Brown was far more passionate about the arts, and particularly architecture, than he was about running the family business. He met his match in Anne Kinsolving, who, when she married Brown in 1930, was already, at the age of 24, a published poet, a professional musician, and a reporter for the Baltimore News. Her reportorial exploits included, among other things, jumping into a dumbwaiter to gain access to a debutante who had been arrested for theft and flying upside down over the Washington Monument with a World War I fighter pilot.

The Browns were the archetypal modern couple, and they wanted a modern house. John Nicholas Brown was also the epitome of the informed client. Not only did he and his wife personally tour Neutra’s previous constructions, Brown assiduously studied contemporary materials and building methods. Neutra, who believed that a house should be designed to suit its owners’ lifestyle, welcomed the Browns’ involvement in the house, called “Windshield.”

The evolution of Windshield’s design, carried on in letters and drawings, represents what may be the most extensive and best-documented collaboration between designer and client in architectural history. Many of these original drawings, along with quotations from the letters, are displayed in the exhibition.

The house was completed in 1938 at a cost of $218,000, making it at the time the most expensive modern house in the country. But the Browns got a lot for their money. The square footage was 14,500, with quarters for servants and an abundance of space for the Browns and their three children to enjoy their summers.

“The music room is so beautiful and view from it so inspiring that we cannot worry too much about what the fall weather may bring,” Brown (ominously, in retrospect) wrote to Neutra soon after the family moved in.

That September an exceptionally powerful hurricane roared up the East Coast and lifted Windshield’s flat roof off its moorings. Many of the aluminum casement windows imploded and damage to the interior was extensive. J. Carter Brown, John Nicholas Brown’s eldest son, recalls a snapshot of his father lying down amidst the wreckage, his hat over his face, apparently crying.

That winter, Brown had the house rebuilt, with advice from a team of Massachusetts Institute of Technology structural engineers. The Browns moved back in, but as the children grew and the family’s needs changed, they occupied the house less and less. They finally sold it in 1963. Then on New Year’s Eve 1973, a fire started in the house while the owners were having drinks at a neighbor’s. Firefighters arrived, but were unable to gain access to sufficient water, and the house burned to the ground.

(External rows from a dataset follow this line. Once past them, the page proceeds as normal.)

Estimates, from a fitted model

For each compound: ML-estimated average atomic volume [Å³/atom]; ML-estimated temperature of fusion [K]; ML-estimated formation enthalpy [eV/atom]; ML-estimated bulk modulus K [GPa]; ML-estimated thermal conductivity [W/(m K)]
ErSe0.1S0.9F | 17.07 1800 -3.3 99 2.43
Ba2SbSe0.17S1.83I3 | 36.7 1100 -1.5 20.9 0.472
BeSn3O5 | 15.35 1200 -1.9 47.7 3.68
Rh1.7Ni0.3Se3 | 18.08 1200 -0.45 103 1.95
EuMnAl | 22.9 1200 -0.28 42.8 3.41
Al5MgLaO10 [P21/c, No. 14] | 10.70 2000 -3.5 161 3.81
Ba2ZrCu2Se5 [C2/m] | 24.8 1500 -1.5 49.3 0.77
Hf3Na14Rb2O14 | 14.93 1400 -2.3 60 1.84
K2Pd0.7Co0.3Se10 | 28.2 660 -0.42 18.2 0.80
NiTiCl6 | 22.9 670 -1.5 16.9 1.31
MnSbH4CsO4F | 13.46 780 -1.5 31.9 0.87
Al2H13I6N7OF5 | 16.03 460 -0.80 12.3 1.11
Fe2Al3HoO8 | 10.04 1900 -3.0 200 3.90
In9H8N4 | 15.91 580 0.01 32.3 4.52
Li3Sc2KSe5 | 22.3 1400 -1.7 39.5 1.62
Eu2B5Se9Cl | 21.8 1100 -0.8 35.9 1.67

The exhibition at the Sackler, a collaboration between the University Art Museums and the Graduate School of Design, brings Windshield back to life in a way that is not only extraordinarily thorough but strangely evocative. Confronting visitors as they enter is a replica of the aluminum-painted shiplap siding that covered the house. To the left is the word “Windshield” in aluminum letters, a rescued artifact that hung from a post at the head of the driveway.

There are architectural models, artwork from the house, and a huge black-and-white photo mural of the beloved music room with a view of the bleakly beautiful landscape through the floor-to-ceiling windows. On a platform in front of the photo stand replicas of the modern furniture on which the Browns once lounged, creating a diorama effect that makes the room’s charm almost palpable.

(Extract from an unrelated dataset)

Fe<sub>11</sub>O<sub>24</sub>Si<sub>5</sub> (P1)
functional: ML-r2SCAN+U
volume: 10.7 Å³ per atom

The original colors of the interior have been recreated through consultation with J. Carter Brown, and these colors have been used on the partitions that divide the exhibition’s interior space. Finally, a loop of Brown family home movies can be seen playing continuously on a video screen, showing Windshield during construction, after the hurricane, and during its brief life as Fishers Island’s most futuristic vacation cottage.

The exhibition also resurrects a lost chapter in the history of a modern architect.

“In the career of Richard Neutra it is a watershed building,” said Dietrich Neuman, the exhibition’s curator, a professor of architectural history at Brown University. “It was a crucial experience. He learned a lot from this house which helped him define architectural theory more clearly than before.”

The exhibition will remain at the Sackler Museum through Jan. 27.